In light of our determination, petitioners’ remaining claims have been rendered academic.
Cardona, P.J., Carpinello, Kavanagh and Stein, JJ., concur. Ordered that the judgment is affirmed, without costs.
. Petitioners do not challenge the equalization rate determination in their brief on appeal and, therefore, we deem the issue abandoned (see Rossi v Attanasio, 48 AD3d 1025, 1027 n 3 [2008]).
. In light of our decision, we need not address whether petitioners relied upon sales during the proper time period.
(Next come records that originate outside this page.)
Relaxed structures from a DFT study of vanadium on W's site in free-standing monolayer WSSe (Janus 2H)

They can include metastable forms and reference structures, such as a clean host or a free molecule. Learned potentials proposed many of the starting structures, and made any amorphous part.

A slab (S36Se36VW35, charge +2, net moment 3 μB), relaxed in r2SCAN+rVV10:
108
Lattice="19.4011 0 0 -9.7005 16.8018 0 0 0 19" pbc="T T F"
Se 0 1.848 7.947
Se 3.223 1.861 7.909
Se 6.465 1.869 7.888
Se 9.701 1.869 7.879
Se 12.936 1.869 7.887
Se 16.178 1.861 7.909
Se -1.617 4.676 7.885
Se 1.618 4.676 7.885
Se 4.852 4.664 7.888
Se 8.084 4.667 7.883
Se 11.317 4.667 7.883
Se 14.55 4.664 7.888
Se -3.236 7.468 7.88
Se 0 7.471 7.88
Se 3.236 7.468 7.88
Se 6.469 7.466 7.879
Se 9.701 7.467 7.883
Se 12.933 7.466 7.879
Se -4.851 10.265 7.88
Se -1.617 10.268 7.873
Se 1.617 10.268 7.873
Se 4.851 10.265 7.88
Se 8.087 10.268 7.888
Se 11.314 10.268 7.888
Se -6.46 13.063 7.885
Se -3.231 13.066 7.88
Se 0 13.068 7.873
Se 3.231 13.066 7.879
Se 6.46 13.062 7.885
Se 9.701 13.079 7.908
Se -8.1 15.878 7.946
Se -4.842 15.865 7.885
Se -1.615 15.87 7.88
Se 1.615 15.87 7.88
Se 4.842 15.865 7.885
Se 8.1 15.878 7.946
V 0 -0.001 9.621
W 6.473 0.002 9.584
W 9.701 0.003 9.58
W 12.928 0.002 9.584
W -1.618 2.835 9.606
W 1.618 2.835 9.607
W 4.847 2.798 9.593
W 8.088 2.799 9.583
W 11.314 2.799 9.583
W 14.555 2.798 9.593
W -3.238 5.605 9.584
W 0 5.607 9.584
W 3.238 5.604 9.584
W 6.468 5.604 9.583
W 9.701 5.601 9.583
W 12.933 5.604 9.583
W -1.618 8.406 9.577
W 1.618 8.406 9.577
W 4.853 8.4 9.58
W 8.081 8.398 9.583
W 11.321 8.398 9.583
W 14.549 8.4 9.58
W -3.229 11.198 9.577
W 0 11.202 9.573
W 3.229 11.198 9.577
W 6.466 11.195 9.584
W 9.701 11.206 9.593
W 12.935 11.195 9.584
W -8.056 13.984 9.606
W -4.845 13.999 9.584
W -1.612 14 9.577
W 1.612 13.999 9.577
W 4.845 13.999 9.584
W 8.056 13.984 9.606
W -6.437 16.785 9.607
W 6.437 16.785 9.606
S 0 1.864 11.092
S 3.233 1.866 11.127
S 6.474 1.868 11.118
S 9.701 1.866 11.117
S 12.928 1.868 11.118
S 16.169 1.866 11.127
S -1.619 4.696 11.126
S 1.62 4.696 11.126
S 4.855 4.673 11.118
S 8.085 4.667 11.115
S 11.317 4.667 11.114
S 14.547 4.673 11.118
S -3.234 7.475 11.112
S 0 7.479 11.111
S 3.234 7.475 11.112
S 6.467 7.468 11.117
S 9.701 7.466 11.115
S 12.935 7.467 11.117
S -4.844 10.264 11.112
S -1.613 10.27 11.11
S 1.614 10.27 11.11
S 4.844 10.264 11.112
S 8.082 10.261 11.118
S 11.32 10.261 11.118
S -6.444 13.051 11.126
S -3.224 13.062 11.111
S 0 13.065 11.11
S 3.224 13.062 11.111
S 6.444 13.051 11.126
S 9.701 13.068 11.127
S -8.086 15.87 11.093
S -4.824 15.857 11.126
S -1.61 15.865 11.112
S 1.611 15.865 11.112
S 4.824 15.857 11.126
S 8.086 15.87 11.092

A slab (S36Se36VW35, charge +2, net moment 1 μB), relaxed in r2SCAN+rVV10:
108
Lattice="19.4011 0 0 -9.7005 16.8018 0 0 0 19" pbc="T T F"
Se 0.001 1.841 7.938
Se 3.224 1.859 7.909
Se 6.465 1.867 7.887
Se 9.699 1.867 7.878
Se 12.935 1.869 7.885
Se 16.173 1.863 7.895
Se -1.617 4.669 7.889
Se 1.618 4.674 7.883
Se 4.849 4.662 7.884
Se 8.083 4.668 7.882
Se 11.318 4.666 7.88
Se 14.549 4.665 7.885
Se -3.233 7.466 7.876
Se -0.002 7.468 7.877
Se 3.236 7.468 7.879
Se 6.47 7.465 7.878
Se 9.699 7.466 7.882
Se 12.933 7.468 7.878
Se -4.852 10.263 7.878
Se -1.616 10.268 7.872
Se 1.619 10.266 7.872
Se 4.85 10.265 7.879
Se 8.087 10.27 7.884
Se 11.315 10.268 7.887
Se -6.458 13.063 7.881
Se -3.229 13.065 7.88
Se 0 13.067 7.872
Se 3.232 13.069 7.877
Se 6.462 13.062 7.882
Se 9.702 13.08 7.909
Se -4.843 15.862 7.881
Se -1.614 15.871 7.878
Se 1.617 15.868 7.876
Se 4.849 15.867 7.888
Se 8.105 15.879 7.937
Se -8.099 15.877 7.95
W 12.926 0.003 9.582
W 16.153 -0.001 9.599
V 19.39 0.005 9.616
W -1.623 2.812 9.599
W 1.609 2.831 9.603
W 4.849 2.798 9.591
W 8.087 2.803 9.582
W 11.311 2.798 9.581
W 14.558 2.796 9.588
W 0.005 5.606 9.583
W 3.239 5.605 9.582
W 6.463 5.6 9.581
W 9.705 5.598 9.581
W 12.932 5.607 9.581
W 16.16 5.605 9.582
W -4.847 8.397 9.578
W -1.617 8.407 9.575
W 1.612 8.403 9.575
W 4.856 8.397 9.578
W 8.081 8.404 9.581
W 11.316 8.396 9.581
W -6.464 11.2 9.583
W -3.233 11.194 9.576
W 0.005 11.198 9.572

. To the contrary, in cases permitting a CPLR article 78 challenge to a municipality’s tax assessment based on an allegedly impermissible methodology, petitioners have identified the specific method employed by the municipality (see e.g. Matter of Dudley v Kerwick, 52 NY2d 542 [1981]; Matter of Resnick v Town of Canaan, 38 AD3d 949 [2007]; Matter of Montgomery v Board of Assessment Review of Town of Union, 30 AD3d 747 [2006]; Matter of Brooklyn Union Gas Co. v State Bd. of Real Prop. Servs., supra; Matter of Adams v Welch, 188 AD2d 784 [1992]; Matter of Averbach v Board of Assessors, supra; Matter of Krugman v Board of Assessors, supra; Matter of 22 Park Place Coop. v Board of Assessors of County of Nassau, 102 AD2d 893 [1984]).